# Work instruction
In the Helper Program summary, to what date was the Goal Mapping deadline extended? Please give the day of the week as well.

# Extract provided
<<<<
Summary

With the transition of the Helper Program into phase 3 and the onboarding of teams for each of our primary roles, Community Helpers, Newcomer Helpers, and Event Helpers, we have decided to update our mid-term strategic approaches. This will be conducted through a collaborative effort with each respective team, and will progress through several steps:

  1. Goal Mapping
  2. Future State (Gap) Analysis
  3. Bullseye User Canvas
  4. User Profile Canvas
  5. User Attribute Grid
  6. Touchpoint Mapping
  7. Journey Mapping
  8. 4-Corners Canvas
  9. Metrics Audit

Goal Mapping

Deadline: extended to Wednesday, October 23rd, 2024

Participating Team Members:

Summary

Goal mapping is a three phase process. First each team member generates a list of 3 to 5 goals that represent successful outcomes for the Community Helper team. These goals can range from project level, server level, team level, or personal level goals. Techniques like 5-whys and Ishikawa diagrams to analyze perceived challenges, and then formulating goals to achieve that may overcome those challenges, can be used to help generate goal lists. These goal lists are then brought together, and the team collaborates to categorize them into a set of 5 or fewer similar themes that are shared between them. When this is finished, the team collaboratively determines the ordering of those categories according to their priority in achieving success.

Team Member Goal Lists

@samuelvenable

  1. Be able to discern better when (and how often/much) to discuss with other staff how to deal with situations before taking direct action. If we overdo this it could defeat the purpose of why we are staff members who moderate because we need to make decisions or take action on our own sometimes, which leads to my next bullet point.
  2. Be able to discern better when and how often/much to take action on our own without consulting other staff members, we don't want to bother each other by being too excessive but also need make sure we don't overdo this either otherwise we might make decisions other staff members might not approve of.
  3. Discern better when to warn someone or a group of individuals of one or more ban, kick, timeout, or channel slow mode without getting a second opinion on it first. Understand the rules of the server good enough to know where to draw the line with certain things to make this call on our own.
>>>>
# Supplied entries
<<<<
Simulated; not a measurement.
{"formula": "Ba2Mg4InGe3", "space_group": "P-4m2", "property": "relaxed structure and formation energy", "method": {"name": "r²SCAN", "program": "dft", "known_error": "On alloys and other crystals with few anions or none in our tests, it missed measured formation enthalpies by 0.05 eV per atom and volumes by 1.5% on average. Its competing phases and elements may have used any of our builds. Put on one zero, their energies agreed within 0.13 meV per atom in nine of ten, but about one magnetic run in fifty ended in another state."}, "notes": ["A learned potential took the relaxation's first steps, and DFT finished it. No distortion of lower symmetry was looked for, except any that an order of spins or orbitals brings, so the crystal may be unstable against one.", "The hull is built from a list of measured and predicted phases of these elements, in the same method. Most of those were relaxed by a learned potential and then loosely by DFT, which in a few left the potential's cell as it was.", "The states at the Fermi level are averaged over about 0.1 eV.", "A label such as Mg1 counts that element's sites, in the structure's order.", "Our list of phases has no other structure of this formula, so none was compared."], "structure": {"cell": {"a": 4.691, "c": 11.697}, "sites": [["Ba", "2g", 0, 0.5, 0.2432], ["Mg", "1a", 0, 0, 0], ["Mg", "1b", 0.5, 0.5, 0], ["Mg", "2g", 0, 0.5, 0.6408], ["In", "1c", 0.5, 0.5, 0.5], ["Ge", "1d", 0, 0, 0.5], ["Ge", "2g", 0, 0.5, 0.8702]], "relaxed_in": "r²SCAN", "before_relaxation": {"source": "a calculated one from the Alexandria database", "space_group": "P-4m2", "cell": {"a": 4.732, "c": 11.717}, "sites": [["Ba", "2g", 0, 0.5, 0.2447], ["Mg", "1a", 0, 0, 0], ["Mg", "1b", 0.5, 0.5, 0], ["Mg", "2g", 0, 0.5, 0.6387], ["In", "1c", 0.5, 0.5, 0.5], ["Ge", "1d", 0, 0, 0.5], ["Ge", "2g", 0, 0.5, 0.8699]]}}, "values": {"formation_energy_eV_per_atom": -0.5, "energy_above_hull_meV_per_atom": 41, "cohesive_energy_eV_per_atom": 3.0, "band_gap_eV": 0.0, "states_at_fermi_level_per_eV_per_atom": 0.29, "unenhanced_sommerfeld_coefficient_mJ_per_K2_per_mol_of_atoms": 0.69, "density_g_per_cm3": 4.55, "volume_Å3_per_atom": 25.74, "magnetic_order": "none", "dimensions_of_bonding": 3, "is_polar": false, "nearest_neighbours_Å": {"Mg–Ge": 2.68, "Mg–In": 2.87, "Ba–Ge": 3.57}, "neighbours": {"Ba": "6 Ge (4 at 3.57 and 2 at 3.81 Å), 8 Mg (4 at 3.58 and 4 at 3.69 Å) and 2 In at 3.81 Å [1 more Ge at 4.36 Å]", "Mg1 and Mg2": "4 Ge at 2.79 Å, 4 Mg at 3.32 Å and 4 Ba at 3.69 Å", "Mg3": "3 Ge (1 at 2.68 and 2 at 2.87 Å), 2 In at 2.87 Å and 4 Ba at 3.58 Å", "In": "4 Mg at 2.87 Å, 4 Ge at 3.32 Å and 4 Ba at 3.81 Å [distorted cuboctahedron]", "Ge1": "4 Mg at 2.87 Å, 4 In at 3.32 Å and 4 Ba at 3.81 Å [distorted cuboctahedron]", "Ge2": "5 Mg (1 at 2.68 and 4 at 2.79 Å) and 4 Ba at 3.57 Å"}, "lowest_mixture_of_other_formulas": [{"formula": "Ba5Mg19Ge12", "space_group": "P-62m", "share_of_atoms": 0.514, "formation_energy_eV_per_atom": -0.485, "structure_is_by_analogy": true}, {"formula": "BaMg2Ge2", "space_group": "I4/mmm", "share_of_atoms": 0.25, "formation_energy_eV_per_atom": -0.556, "structure_is_from": "the Materials Project"}, {"formula": "BaIn2", "space_group": "Imma", "share_of_atoms": 0.15, "formation_energy_eV_per_atom": -0.655, "structure_is_from": "the Materials Project"}, {"formula": "BaMgGe", "space_group": "P4/nmm", "share_of_atoms": 0.086, "formation_energy_eV_per_atom": -0.643, "structure_is_from": "the Materials Project"}], "energy_above_that_mixture_meV_per_atom": 41}, "notes_on_the_results": {"notes": ["The formation energy is relative to bcc Ba, hcp Mg, tetragonal In and diamond Ge.", "No moments survive from a start with parallel spins."]}, "run_times": {"relaxation_and_ground_state": ["The learned potential PET-MAD, first guess at the structure, which DFT may not use (10 atoms): 14 s on 4 vCPUs (AMD EPYC).", "r²SCAN single point, 4 runs (10 atoms): from 8 s (128 k-points, light settings) to 16 s (384 k-points) on 4 vCPUs (AMD EPYC), summing to 52 s.", "r²SCAN relaxation, 2 runs (10 atoms): 13 s (144 k-points, 5 steps) and 18 s (384 k-points, 4 steps) on 16 vCPUs (AMD EPYC).", "r²SCAN single point with band energies (10 atoms, 196 k-points, bands at 101 k-points): 13 s on 16 vCPUs (AMD EPYC).", "Together these used 16 vCPU-minutes."]}}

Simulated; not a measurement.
{"formula": "LaPd5Au2", "space_group": "I4/mmm", "property": "optical response and colour of a metal", "method": {"name": "r²SCAN", "program": "dft", "known_error": "In our tests on 21 metals, its reflectance near 633 nm missed the measured one by 4 percentage points in the median, but by 19 to 28 in copper, TiN and AuAl₂, and in an earlier test by 38 in VN."}, "notes": ["The spectrum is that of independent particles, without local fields or spin–orbit coupling. The free electrons' damping isn't calculated, but taken as 0.1 eV. The transitions between bands are smeared by 0.1 eV, and their lifetimes, which would smooth peaks and dips, are left out.", "A reflectance is a flat surface's at normal incidence, and the colour is that of its mirror reflection in daylight. They and ε are means over polarisations. The film is free-standing and has that mean ε, and the sunlight is AM1.5G. The sphere is far smaller than the wavelength, and a value for a range is a mean over photon energy.", "r²SCAN puts the filled d bands of Au too high, so any transitions from them begin too low, in a true metal by some tenths of an eV. r²SCAN misplaces the f levels of La, so the transitions from or to them are unreliable.", "The lowest plasmon is taken as the first energy at which ε₁ rises through zero with an ε₂ under 2, or under 5 if that zero is sharp. The strongest peak of energy loss can lie far higher. Over 8 eV ε₁ often grazes zero, so the plasmon can be many eV wide, and another zero could have counted. Its energy hasn't been tested against measurement."], "structure": {"cell": {"a": 4.234, "c": 15.538}, "sites": [["La", "2a", 0, 0, 0], ["Pd", "2b", 0, 0, 0.5], ["Pd", "8g", 0, 0.5, 0.1309], ["Au", "4e", 0, 0, 0.2521]], "relaxed_in": "r²SCAN", "starting_structure": "a calculated one from the Alexandria database"}, "values": {"unscreened_plasma_energy_of_free_electrons_eV": 3.66, "least_unscreened_plasma_energy_over_polarisations_eV": 3.53, "polarisation_of_plasmon_and_onset": "none, as they are those of the mean ε", "lowest_plasmon_eV": 22.85, "interband_onset_eV": null, "reflectance_percent": {"450 nm": 51, "550 nm": 55, "633 nm": 58, "650 nm": 58}, "permittivity_at_633_nm": {"ε1": -2.7, "ε2": 24}, "interband_ε2": {"0.5 eV": 6.2, "0.75 eV": 25, "1 eV": 40, "1.25 eV": 49, "1.5 eV": 30, "2 eV": 23, "3 eV": 13, "5 eV": 8.4}, "plasmonic_quality_−ε1/ε2_at_633_nm": 0.11, "colour_CIELAB": {"L*": 80, "a*": 1, "b*": 5, "C*": 5}, "sunlight_absorbed_by_an_opaque_piece_percent": 42, "daylight_through_a_10_nm_film_percent": 23, "width_of_hyperbolic_range_eV": 0.0, "absorption_of_a_small_sphere_in_water_um2_per_um3": {"400 to 700 nm": 16, "700 to 1350 nm": 3.8}, "mean_interband_ε2_from_800_to_2500_nm": 33}, "ground_state": {"method": "r²SCAN", "program": "dft", "energy_above_hull_meV_per_atom": 53, "magnetic_order": "none"}, "notes_on_the_results": {"notes": ["The free electrons' plasma energy is 3.66 eV (3.5 across c and 3.9 along c). The mean ε₁ first rises through zero at 0.52 eV, but with an ε₂ of 16 that is too damped to count as a plasmon. The lowest zero that is sharp, or has little loss, is the plasmon at 22.85 eV.", "Up to 8 eV, the mean ε₂ of the transitions between bands has a local peak of 53 at 1.2 eV. It is already over 1 at 0.3 eV, the lowest energy that is looked at, so no onset is given. A clear window, in which it stays under 1 just above the plasmon, is looked for only where the plasmon lies under 5 eV.", "At 633 nm, by axis, ε is −4.5 + 26i across c and 0.83 + 18i along c. Depending on the polarisation, it reflects 61% across c and 52% along c, a contrast of 10 points by the unrounded values.", "The absorption of a small sphere of it in water has no strong, clear peak between 0.5 and 5 eV, but rises to 57 μm² per μm³ by 5 eV. The sphere's plasmon needs ε₁ near −3.5 and a small ε₂.", "From 1.90 eV to 2.63 eV, ε₁ is negative for one polarisation and positive for another, and that is the widest of several such stretches. But to count as hyperbolic it has to be larger in size than ε₂ in both, and no such range is 0.05 eV wide. Within that stretch it comes nearest at 2.36 eV, where ε is −4.6 + 17i across c and 3.1 + 17i along c."]}, "run_times": {"this_property": ["r²SCAN single point with independent-particle optics (8 atoms, 400 k-points, 200-point k-mesh for the optics, 149 bands, k·p interpolation between the k-points): 83 s on 4 vCPUs (AMD EPYC)."]}}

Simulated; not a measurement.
{"material": "amorphous Si₈₆Sc₁₄ oxide", "family": "silicate, aluminate and oxynitride glasses", "design": {"Al": 0, "Mg": 0, "Sr": 0, "La": 0, "Y": 0, "Sc": 14, "Ta": 0, "Ti": 0, "nitrogen": 0}, "nominal_atomic_percent": {"Si": 29.35, "Sc": 4.78, "O": 65.87}, "method": "One small cell of this glass, which a learned potential quenched from the melt. r²SCAN in the DFT code relaxed the atoms without spin, in a cell whose volume the potential had set, and HSE06 was run on the result. A gap lies between a cell's highest filled and lowest empty levels at Γ, so tail and defect states count. The formation energy is from the elements' crystals and O₂ and N₂ molecules, with no correction. The quench is many orders of magnitude faster than any real melt's, and the glass has no hydrogen or pores, so a deposited film may be denser or lighter. This composition may crystallise or unmix when it is really melted.", "check_against_measurements": "None of these values has been checked against measurements.", "atoms_in_the_cell": {"O": 54, "Sc": 4, "Si": 24}, "shows_crystalline_order": false, "formation_energy_ev_per_atom": -2.957, "r2scan_gap_ev": 4.066, "hse06_gap_ev": 5.491, "relaxation": {"converged": true, "steps": 7, "energy_change_ev": -0.107, "largest_force_left_ev_per_angstrom": 0.024}, "structure_from_the_learned_potential": {"cubic_cell_side_angstrom": 10.702, "positions_angstrom": {"O": [[6.675, 4.528, 9.072], [0.927, 8.239, 0.711], [0.116, 4.523, 1.63], [4.473, 9.245, 9.177], [10.0, 2.512, 5.642], [0.151, 7.004, 7.839], [8.253, 4.624, 2.567], [4.945, 4.553, 6.22], [6.772, 2.47, 2.209], [2.811, 0.087, 7.616], [1.765, 1.387, 1.28], [1.301, 9.021, 6.576], [1.873, 6.403, 2.198], [7.73, 9.057, 6.145], [7.343, 6.785, 7.759], [10.194, 4.678, 6.832], [8.754, 4.298, 10.61], [0.191, 5.232, 4.043], [2.786, 8.828, 2.606], [0.686, 4.757, 9.132], [2.524, 4.115, 3.017], [10.686, 2.447, 10.656], [9.07, 8.674, 10.564], [3.498, 9.825, 5.189], [2.124, 5.515, 6.882], [6.74, 0.081, 1.396], [0.455, 9.321, 9.106], [2.433, 3.029, 9.976], [5.343, 4.483, 2.773], [9.058, 1.593, 1.525], [7.286, 2.145, 10.325], [3.73, 0.857, 10.086], [5.272, 9.301, 3.348], [4.897, 6.612, 8.928], [7.126, 6.81, 10.298], [9.544, 0.095, 5.133], [6.8, 0.592, 5.422], [8.002, 6.515, 5.248], [5.265, 0.494, 7.716], [7.068, 8.208, 1.657], [4.386, 2.524, 4.134], [3.434, 7.564, 0.332], [3.681, 7.264, 4.529], [8.615, 3.014, 8.133], [10.598, 10.574, 0.759], [0.118, 1.525, 3.15], [5.596, 7.819, 6.22], [2.555, 7.719, 8.506], [0.498, 2.475, 8.067], [1.33, 0.73, 5.418], [9.162, 6.547, 1.235], [7.825, 9.732, 3.561], [7.231, 3.678, 4.596], [4.015, 2.644, 1.406]], "Sc": [[9.104, 4.934, 4.804], [3.928, 6.172, 6.217], [5.618, 2.868, 5.607], [5.553, 9.93, 6.25]], "Si": [[6.659, 9.541, 2.457], [8.111, 7.592, 0.583], [0.048, 1.401, 1.347], [10.634, 1.239, 4.712], [2.253, 7.767, 1.469], [6.843, 3.843, 3.012], [9.965, 3.065, 7.199], [4.006, 3.427, 2.845], [0.883, 3.167, 9.54], [1.195, 5.059, 2.786], [7.844, 3.465, 9.538], [2.2, 10.313, 6.176], [6.497, 6.151, 8.988], [9.288, 4.943, 1.289], [2.971, 1.94, 0.38], [3.854, 7.773, 9.483], [0.73, 5.488, 7.654], [3.801, 8.712, 3.878], [8.039, 10.289, 5.045], [1.095, 8.301, 8.026], [7.52, 1.52, 1.144], [4.055, 0.073, 8.712], [7.207, 7.448, 6.276], [10.604, 9.226, 10.649]]}}, "structure_relaxed_by_dft": {"cubic_cell_side_angstrom": 10.702, "positions_angstrom": {"O": [[6.675, 4.511, 9.073], [0.932, 8.242, 0.689], [0.117, 4.553, 1.626], [4.47, 9.233, 9.169], [9.99, 2.435, 5.68], [0.143, 6.979, 7.835], [8.273, 4.639, 2.598], [4.974, 4.658, 6.215], [6.781, 2.496, 2.211], [2.811, 0.041, 7.629], [1.764, 1.423, 1.316], [1.331, 8.96, 6.557], [1.865, 6.437, 2.224], [7.676, 9.04, 6.153], [7.331, 6.731, 7.736], [10.185, 4.647, 6.81], [8.724, 4.31, 10.641], [0.188, 5.247, 4.044], [2.797, 8.86, 2.582], [0.687, 4.739, 9.114], [2.521, 4.135, 2.99], [10.686, 2.455, 10.656], [9.077, 8.691, 10.556], [3.525, 9.813, 5.199], [2.103, 5.485, 6.85], [6.738, 0.097, 1.405], [0.464, 9.301, 9.075], [2.441, 3.017, 9.977], [5.354, 4.516, 2.754], [9.056, 1.573, 1.53], [7.281, 2.14, 10.327], [3.703, 0.828, 10.116], [5.279, 9.291, 3.328], [4.907, 6.608, 8.95], [7.153, 6.809, 10.28], [9.553, 0.018, 5.147], [6.806, 0.563, 5.431], [7.98, 6.537, 5.23], [5.257, 0.527, 7.753], [7.064, 8.226, 1.627], [4.391, 2.602, 4.147], [3.438, 7.57, 0.333], [3.68, 7.269, 4.49], [8.637, 3.013, 8.159], [10.627, 10.592, 0.699], [0.104, 1.495, 3.175], [5.557, 7.815, 6.251], [2.561, 7.683, 8.503], [0.515, 2.456, 8.074], [1.338, 0.681, 5.426], [9.157, 6.569, 1.247], [7.833, 9.715, 3.553], [7.216, 3.713, 4.599], [4.031, 2.652, 1.406]], "Sc": [[9.096, 4.982, 4.782], [3.874, 6.223, 6.195], [5.585, 2.983, 5.621], [5.579, 9.939, 6.291]], "Si": [[6.665, 9.548, 2.452], [8.121, 7.61, 0.573], [0.045, 1.399, 1.338], [10.63, 1.178, 4.731], [2.257, 7.785, 1.466], [6.844, 3.869, 3.011], [9.986, 3.036, 7.211], [4.019, 3.47, 2.825], [0.895, 3.16, 9.54], [1.194, 5.081, 2.782], [7.848, 3.46, 9.558], [2.215, 10.27, 6.186], [6.497, 6.137, 8.991], [9.287, 4.966, 1.301], [2.968, 1.946, 0.397], [3.855, 7.763, 9.484], [0.722, 5.468, 7.636], [3.809, 8.717, 3.854], [8.032, 10.255, 5.048], [1.103, 8.264, 8.016], [7.52, 1.526, 1.152], [4.05, 0.067, 8.737], [7.155, 7.429, 6.279], [10.617, 9.231, 10.62]]}}, "run_times": ["a learned potential's quench at 7 K/ps in LAMMPS, 4 melts to a run, 4 runs (399 to 401 atoms): 3,362 to 3,665 s each on 4 vCPUs (AMD EPYC).", "a learned potential's quench of 6 small cells in LAMMPS (79 atoms): 285 s on 4 vCPUs (AMD EPYC).", "r²SCAN relaxation, 6 runs (79 to 82 atoms): 41 to 97 s each on 16 vCPUs (AMD EPYC, Intel Xeon).", "r²SCAN single point, 6 runs (79 to 82 atoms): 6 to 11 s each on 16 vCPUs (AMD EPYC).", "HSE06 single point, 6 runs (79 to 82 atoms): 19 to 23 s each on 16 vCPUs (AMD EPYC, Intel Xeon)."]}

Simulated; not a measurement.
{"formula": "BaYbFe4O7", "space_group": "P2_1", "property": "Bader charges", "method": {"name": "r²SCAN+U (U = 2.5 eV on Fe), with Bader's analysis of the density", "program": "our DFT code", "known_error": "In our tests on over 100 crystals, our DFT code's and VASP's mean charges of an element differed by 0.01 e in the median, and by about 0.3 e at most, in perchlorates, where our DFT code's match a calculation with all the electrons."}, "notes": ["Sites are numbered by element in the order of the structure's list, and are given only where an element's atoms differ by 0.05 e or more.", "A Bader charge is not an oxidation state: in a salt it's usually smaller, and in an alloy it also counts how the atoms share the space.", "Our own script averages the atoms' charges, and gives any maximum of the density on a bond between two like atoms of a non-metal or metalloid to those atoms.", "The values leave out spin–orbit coupling.", "The remaining notes are on the crystal's structure and ground state.", "r²SCAN binds trivalent Yb too weakly, by about 0.6 eV for each Yb atom beyond its usual error, and divalent YbCl₂ by 0.4, in our tests against measurement. It also puts Yb's filled 4f levels too high, which narrows the gap of a compound of divalent Yb or closes it.", "Beside the open 4f shell of trivalent Ce, Eu or Yb, the gap in r²SCAN+U usually opens at the 4f levels, and was 4 to 8 times too narrow in our tests on five oxides.", "r²SCAN+U can choose the wrong magnetic order, or give one to a crystal that really has none.", "With a U, an order of the d orbitals can distort a crystal far more than it really does."], "caution": "The crystal's structure or ground state is in some doubt; see the notes after the results.", "values": {"mean_charges_e": {"Ba": 1.58, "Yb": 2.1, "Fe": 1.47, "O": -1.36}, "charges_of_unlike_sites_e": {"Fe1": 1.73, "Fe2": 1.42, "Fe3": 1.37, "Fe4": 1.35, "O1": -1.35, "O2": -1.36, "O3": -1.38, "O4": -1.34, "O5": -1.36, "O6": -1.38, "O7": -1.39}, "mean_basin_volumes_Å3": {"Ba": 24.1, "Yb": 12.6, "Fe": 10.7, "O": 14.2}}, "structure": {"cell": {"a": 6.232, "b": 9.126, "c": 6.285, "beta": 91.11}, "sites": [["Ba", "2a", 0.2363, 0, 0.2676], ["Yb", "2a", 0.2447, 0.2521, 0.7501], ["Fe", "2a", 0.0113, 0.8738, 0.771], ["Fe", "2a", 0.2384, 0.6273, 0.4911], ["Fe", "2a", 0.2845, 0.6313, 0.9715], ["Fe", "2a", 0.4987, 0.8706, 0.7339], ["O", "2a", 0.0279, 0.243, 0.4579], ["O", "2a", 0.0488, 0.7795, 0.0383], ["O", "2a", 0.2254, 0.4968, 0.7379], ["O", "2a", 0.2352, 0.4969, 0.2322], ["O", "2a", 0.2458, 0.0007, 0.7197], ["O", "2a", 0.4356, 0.2199, 0.0527], ["O", "2a", 0.461, 0.7716, 0.4431]], "relaxed_in": "r²SCAN+U (U = 2.5 eV on Fe)", "starting_structure": "a calculated one from the Materials Project"}, "ground_state": {"method": "r²SCAN+U", "program": "our DFT code", "energy_above_hull_meV_per_atom": 30, "magnetic_order": "ferrimagnetic"}, "notes_on_the_results": {"notes": ["The remaining notes are on the crystal's structure and ground state.", "The crystal's relaxation began in space group I-4 with 13 atoms in the primitive cell, and didn't keep that symmetry.", "One compound that might be among its lowest competing phases, Yb₄Fe₉O₁₇ (structure by analogy, space group C2, with 30 atoms in its primitive cell), went uncalculated, so the energy above the hull may be too low.", "The lowest calculated mixture of competing phases rests on the fitted energy of Fe, with which that metal's compounds are usually off by 0.1 eV for each of its atoms, and seldom by over 0.3. Alloys and other metal-rich compounds of Fe are left out in r²SCAN+U, and one of them might lower the mixture.", "Against the structure on which the magnetic orders were first compared, the lowest one's relaxation strains the crystal by up to 2.4% and shifts atoms by up to 0.20 Å.", "The ground state's band edges weren't searched for again with spin–orbit coupling, so its gap with that may be too wide."]}, "run_times": {"this_property": ["Our DFT code, r²SCAN+U single point with Bader charges (26 atoms, 96 k-points, spin-polarised): 5.4 min on 16 vCPUs (AMD EPYC)."]}}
>>>>
# Exercise answer
Wednesday, October 23rd, 2024